Give back all of the data, word for word.

→ PROVIDED MATERIAL:
◆ ◆ ◆ ◆ ◆
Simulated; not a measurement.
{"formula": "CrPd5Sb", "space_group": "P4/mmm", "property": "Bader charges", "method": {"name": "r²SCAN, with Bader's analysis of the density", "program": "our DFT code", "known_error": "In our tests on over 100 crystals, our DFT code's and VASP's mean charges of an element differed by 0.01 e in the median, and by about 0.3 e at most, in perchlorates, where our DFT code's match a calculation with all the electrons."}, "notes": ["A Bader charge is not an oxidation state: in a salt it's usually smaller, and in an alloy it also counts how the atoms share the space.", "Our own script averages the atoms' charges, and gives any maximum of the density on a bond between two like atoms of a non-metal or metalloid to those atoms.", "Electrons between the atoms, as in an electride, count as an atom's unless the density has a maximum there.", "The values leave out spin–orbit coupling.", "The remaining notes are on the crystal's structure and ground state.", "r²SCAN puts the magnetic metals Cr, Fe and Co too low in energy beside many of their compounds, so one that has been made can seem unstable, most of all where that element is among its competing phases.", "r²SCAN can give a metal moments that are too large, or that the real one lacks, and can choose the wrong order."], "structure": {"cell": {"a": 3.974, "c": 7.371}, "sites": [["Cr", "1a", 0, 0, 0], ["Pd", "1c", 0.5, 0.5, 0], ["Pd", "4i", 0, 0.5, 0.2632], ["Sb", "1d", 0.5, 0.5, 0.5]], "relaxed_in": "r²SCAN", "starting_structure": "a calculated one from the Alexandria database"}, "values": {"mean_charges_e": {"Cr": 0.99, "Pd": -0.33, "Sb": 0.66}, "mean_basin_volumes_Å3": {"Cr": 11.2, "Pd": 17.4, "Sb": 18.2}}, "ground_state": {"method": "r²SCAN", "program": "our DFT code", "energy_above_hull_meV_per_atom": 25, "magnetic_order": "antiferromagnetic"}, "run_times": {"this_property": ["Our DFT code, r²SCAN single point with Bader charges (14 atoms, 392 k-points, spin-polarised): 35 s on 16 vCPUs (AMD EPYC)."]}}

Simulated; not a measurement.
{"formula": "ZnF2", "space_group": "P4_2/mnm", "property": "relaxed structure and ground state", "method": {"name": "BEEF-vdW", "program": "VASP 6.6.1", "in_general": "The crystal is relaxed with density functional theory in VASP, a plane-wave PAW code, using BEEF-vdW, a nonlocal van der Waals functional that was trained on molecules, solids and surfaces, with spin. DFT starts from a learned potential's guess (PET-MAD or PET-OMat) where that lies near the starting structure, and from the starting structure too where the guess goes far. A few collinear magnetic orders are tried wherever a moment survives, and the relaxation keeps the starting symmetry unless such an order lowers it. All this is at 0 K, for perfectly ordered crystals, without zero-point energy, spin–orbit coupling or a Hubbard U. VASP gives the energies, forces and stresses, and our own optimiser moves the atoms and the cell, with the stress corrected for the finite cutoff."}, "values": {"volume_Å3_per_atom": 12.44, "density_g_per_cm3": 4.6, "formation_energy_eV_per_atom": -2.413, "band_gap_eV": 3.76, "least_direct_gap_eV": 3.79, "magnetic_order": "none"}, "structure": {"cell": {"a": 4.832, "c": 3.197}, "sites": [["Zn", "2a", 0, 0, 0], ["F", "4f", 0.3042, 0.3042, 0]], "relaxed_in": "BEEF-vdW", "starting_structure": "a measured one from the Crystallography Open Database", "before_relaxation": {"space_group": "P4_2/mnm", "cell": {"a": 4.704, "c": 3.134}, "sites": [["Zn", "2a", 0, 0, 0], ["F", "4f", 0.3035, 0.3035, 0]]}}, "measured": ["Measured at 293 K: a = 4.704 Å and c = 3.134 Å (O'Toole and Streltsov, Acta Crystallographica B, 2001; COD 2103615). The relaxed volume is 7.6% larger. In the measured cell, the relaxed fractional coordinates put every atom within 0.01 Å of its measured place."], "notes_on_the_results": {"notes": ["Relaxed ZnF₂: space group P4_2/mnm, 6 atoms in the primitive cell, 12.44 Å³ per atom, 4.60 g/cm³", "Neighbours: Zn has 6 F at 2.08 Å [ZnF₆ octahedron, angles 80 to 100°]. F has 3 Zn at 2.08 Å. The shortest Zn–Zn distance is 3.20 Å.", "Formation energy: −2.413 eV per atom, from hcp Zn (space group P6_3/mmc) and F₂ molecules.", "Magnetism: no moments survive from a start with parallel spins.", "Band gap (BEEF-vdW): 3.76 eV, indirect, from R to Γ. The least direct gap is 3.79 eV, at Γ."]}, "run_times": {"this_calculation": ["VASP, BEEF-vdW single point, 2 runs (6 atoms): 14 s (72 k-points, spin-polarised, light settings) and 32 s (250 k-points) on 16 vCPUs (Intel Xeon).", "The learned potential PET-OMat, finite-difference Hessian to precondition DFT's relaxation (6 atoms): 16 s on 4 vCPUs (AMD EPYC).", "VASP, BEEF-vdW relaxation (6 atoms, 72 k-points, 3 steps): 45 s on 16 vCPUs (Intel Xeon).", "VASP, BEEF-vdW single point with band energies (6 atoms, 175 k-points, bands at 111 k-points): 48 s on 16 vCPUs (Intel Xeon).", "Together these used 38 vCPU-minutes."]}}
◆ ◆ ◆ ◆ ◆
→ TASK RESULT:
Simulated; not a measurement.
{"formula": "CrPd5Sb", "space_group": "P4/mmm", "property": "Bader charges", "method": {"name": "r²SCAN, with Bader's analysis of the density", "program": "our DFT code", "known_error": "In our tests on over 100 crystals, our DFT code's and VASP's mean charges of an element differed by 0.01 e in the median, and by about 0.3 e at most, in perchlorates, where our DFT code's match a calculation with all the electrons."}, "notes": ["A Bader charge is not an oxidation state: in a salt it's usually smaller, and in an alloy it also counts how the atoms share the space.", "Our own script averages the atoms' charges, and gives any maximum of the density on a bond between two like atoms of a non-metal or metalloid to those atoms.", "Electrons between the atoms, as in an electride, count as an atom's unless the density has a maximum there.", "The values leave out spin–orbit coupling.", "The remaining notes are on the crystal's structure and ground state.", "r²SCAN puts the magnetic metals Cr, Fe and Co too low in energy beside many of their compounds, so one that has been made can seem unstable, most of all where that element is among its competing phases.", "r²SCAN can give a metal moments that are too large, or that the real one lacks, and can choose the wrong order."], "structure": {"cell": {"a": 3.974, "c": 7.371}, "sites": [["Cr", "1a", 0, 0, 0], ["Pd", "1c", 0.5, 0.5, 0], ["Pd", "4i", 0, 0.5, 0.2632], ["Sb", "1d", 0.5, 0.5, 0.5]], "relaxed_in": "r²SCAN", "starting_structure": "a calculated one from the Alexandria database"}, "values": {"mean_charges_e": {"Cr": 0.99, "Pd": -0.33, "Sb": 0.66}, "mean_basin_volumes_Å3": {"Cr": 11.2, "Pd": 17.4, "Sb": 18.2}}, "ground_state": {"method": "r²SCAN", "program": "our DFT code", "energy_above_hull_meV_per_atom": 25, "magnetic_order": "antiferromagnetic"}, "run_times": {"this_property": ["Our DFT code, r²SCAN single point with Bader charges (14 atoms, 392 k-points, spin-polarised): 35 s on 16 vCPUs (AMD EPYC)."]}}

Simulated; not a measurement.
{"formula": "ZnF2", "space_group": "P4_2/mnm", "property": "relaxed structure and ground state", "method": {"name": "BEEF-vdW", "program": "VASP 6.6.1", "in_general": "The crystal is relaxed with density functional theory in VASP, a plane-wave PAW code, using BEEF-vdW, a nonlocal van der Waals functional that was trained on molecules, solids and surfaces, with spin. DFT starts from a learned potential's guess (PET-MAD or PET-OMat) where that lies near the starting structure, and from the starting structure too where the guess goes far. A few collinear magnetic orders are tried wherever a moment survives, and the relaxation keeps the starting symmetry unless such an order lowers it. All this is at 0 K, for perfectly ordered crystals, without zero-point energy, spin–orbit coupling or a Hubbard U. VASP gives the energies, forces and stresses, and our own optimiser moves the atoms and the cell, with the stress corrected for the finite cutoff."}, "values": {"volume_Å3_per_atom": 12.44, "density_g_per_cm3": 4.6, "formation_energy_eV_per_atom": -2.413, "band_gap_eV": 3.76, "least_direct_gap_eV": 3.79, "magnetic_order": "none"}, "structure": {"cell": {"a": 4.832, "c": 3.197}, "sites": [["Zn", "2a", 0, 0, 0], ["F", "4f", 0.3042, 0.3042, 0]], "relaxed_in": "BEEF-vdW", "starting_structure": "a measured one from the Crystallography Open Database", "before_relaxation": {"space_group": "P4_2/mnm", "cell": {"a": 4.704, "c": 3.134}, "sites": [["Zn", "2a", 0, 0, 0], ["F", "4f", 0.3035, 0.3035, 0]]}}, "measured": ["Measured at 293 K: a = 4.704 Å and c = 3.134 Å (O'Toole and Streltsov, Acta Crystallographica B, 2001; COD 2103615). The relaxed volume is 7.6% larger. In the measured cell, the relaxed fractional coordinates put every atom within 0.01 Å of its measured place."], "notes_on_the_results": {"notes": ["Relaxed ZnF₂: space group P4_2/mnm, 6 atoms in the primitive cell, 12.44 Å³ per atom, 4.60 g/cm³", "Neighbours: Zn has 6 F at 2.08 Å [ZnF₆ octahedron, angles 80 to 100°]. F has 3 Zn at 2.08 Å. The shortest Zn–Zn distance is 3.20 Å.", "Formation energy: −2.413 eV per atom, from hcp Zn (space group P6_3/mmc) and F₂ molecules.", "Magnetism: no moments survive from a start with parallel spins.", "Band gap (BEEF-vdW): 3.76 eV, indirect, from R to Γ. The least direct gap is 3.79 eV, at Γ."]}, "run_times": {"this_calculation": ["VASP, BEEF-vdW single point, 2 runs (6 atoms): 14 s (72 k-points, spin-polarised, light settings) and 32 s (250 k-points) on 16 vCPUs (Intel Xeon).", "The learned potential PET-OMat, finite-difference Hessian to precondition DFT's relaxation (6 atoms): 16 s on 4 vCPUs (AMD EPYC).", "VASP, BEEF-vdW relaxation (6 atoms, 72 k-points, 3 steps): 45 s on 16 vCPUs (Intel Xeon).", "VASP, BEEF-vdW single point with band energies (6 atoms, 175 k-points, bands at 111 k-points): 48 s on 16 vCPUs (Intel Xeon).", "Together these used 38 vCPU-minutes."]}}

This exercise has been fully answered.